Page text
• • •
In a "20/20" investigation that aired in 2011, ABC News found that spice and bath salts were being sold to teenagers across the country with little to no oversight, and many of those young users were showing up at drug treatment centers.
"They think they're dying," Louisiana Poison Control Center Director Dr. Mark Ryan told ABC News. "They have extreme paranoia. They're having hallucinations. They see things, they hear things, monsters, demons, aliens."
Since then, the government has fought to block the sale and usage of synthetic drugs.
Last December, the House of Representatives voted to add 41 chemical compounds used to make spice and bath salts to Schedule I of the Controlled Substances Act, making them illegal to manufacture or dispense.
Last week, a similar bill passed the Senate that would criminalize 26 of those compounds, stripping off 15 of the 17 compounds that are used to make bath salts.
And according to authorities, manufacturers of synthetic drugs are constantly trying to develop new compounds that don't fall under the umbrella banned by state or federal law, making drugs particularly dangerous for users who don't know what they are going to get.
"When people use this, they may use it one time and the next time it's a totally different chemical substance," Swanton said.
According to Dr. Ryan, it's that lack of "quality control" that makes the drugs particularly risky, since some batches might affect the brain's chemistry at a more dangerous level.
"When someone buys these products, they don't know exactly what ingredient they may be getting and they don't know the amount of the substance that's in there," Ryan said. "So somebody may get one batch and get five mg, someone may buy the product around the corner and get 2,000 mg."
• • •
Description of the task
According to the text on synthetic drugs, how many chemical compounds used to make spice and bath salts did the House of Representatives vote to add to Schedule I of the Controlled Substances Act?

Excerpted data
• • •
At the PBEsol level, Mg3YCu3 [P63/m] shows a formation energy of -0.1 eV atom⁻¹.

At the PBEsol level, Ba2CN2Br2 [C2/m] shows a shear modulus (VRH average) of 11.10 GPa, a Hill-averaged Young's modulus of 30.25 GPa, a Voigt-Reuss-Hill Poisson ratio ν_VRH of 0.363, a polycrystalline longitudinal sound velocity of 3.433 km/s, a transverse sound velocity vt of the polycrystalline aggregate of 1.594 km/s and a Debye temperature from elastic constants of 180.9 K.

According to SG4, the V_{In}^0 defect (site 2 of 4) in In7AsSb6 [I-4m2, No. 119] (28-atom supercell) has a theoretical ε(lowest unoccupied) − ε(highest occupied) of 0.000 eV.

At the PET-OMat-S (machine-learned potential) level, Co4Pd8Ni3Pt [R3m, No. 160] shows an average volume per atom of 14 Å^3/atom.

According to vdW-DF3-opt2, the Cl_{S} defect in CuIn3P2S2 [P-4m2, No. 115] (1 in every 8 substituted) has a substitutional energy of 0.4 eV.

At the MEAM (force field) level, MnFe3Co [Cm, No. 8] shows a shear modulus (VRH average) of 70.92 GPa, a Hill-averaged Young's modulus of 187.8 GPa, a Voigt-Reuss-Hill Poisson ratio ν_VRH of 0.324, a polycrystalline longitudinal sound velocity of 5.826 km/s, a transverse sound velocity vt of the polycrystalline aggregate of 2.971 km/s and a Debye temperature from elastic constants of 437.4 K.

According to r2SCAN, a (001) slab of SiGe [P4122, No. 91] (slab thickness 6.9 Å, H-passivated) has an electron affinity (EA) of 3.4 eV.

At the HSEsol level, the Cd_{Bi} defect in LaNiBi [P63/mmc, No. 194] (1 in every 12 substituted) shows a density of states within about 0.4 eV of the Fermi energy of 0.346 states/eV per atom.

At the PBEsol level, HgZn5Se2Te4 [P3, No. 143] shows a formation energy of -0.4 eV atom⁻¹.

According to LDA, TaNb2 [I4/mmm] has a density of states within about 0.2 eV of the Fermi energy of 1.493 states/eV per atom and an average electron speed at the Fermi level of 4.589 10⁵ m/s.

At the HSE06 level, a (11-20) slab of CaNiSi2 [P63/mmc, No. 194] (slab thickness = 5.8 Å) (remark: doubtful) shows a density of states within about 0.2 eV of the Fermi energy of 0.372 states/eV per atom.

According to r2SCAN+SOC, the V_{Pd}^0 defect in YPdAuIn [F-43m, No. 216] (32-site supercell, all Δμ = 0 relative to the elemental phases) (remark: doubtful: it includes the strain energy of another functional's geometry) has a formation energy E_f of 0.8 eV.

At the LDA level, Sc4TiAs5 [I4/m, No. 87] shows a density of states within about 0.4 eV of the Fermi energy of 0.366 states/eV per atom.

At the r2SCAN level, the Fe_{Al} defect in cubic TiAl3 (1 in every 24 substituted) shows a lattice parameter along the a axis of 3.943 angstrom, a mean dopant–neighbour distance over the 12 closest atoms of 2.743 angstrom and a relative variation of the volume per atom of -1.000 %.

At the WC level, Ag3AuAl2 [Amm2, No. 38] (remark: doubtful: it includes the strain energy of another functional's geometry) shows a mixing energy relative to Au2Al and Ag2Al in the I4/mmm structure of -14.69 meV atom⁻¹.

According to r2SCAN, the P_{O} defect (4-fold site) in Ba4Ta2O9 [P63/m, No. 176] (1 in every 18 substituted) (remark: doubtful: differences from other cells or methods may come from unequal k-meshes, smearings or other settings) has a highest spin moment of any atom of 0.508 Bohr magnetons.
• • •
Solution to this exercise
The House of Representatives voted to add 41 chemical compounds.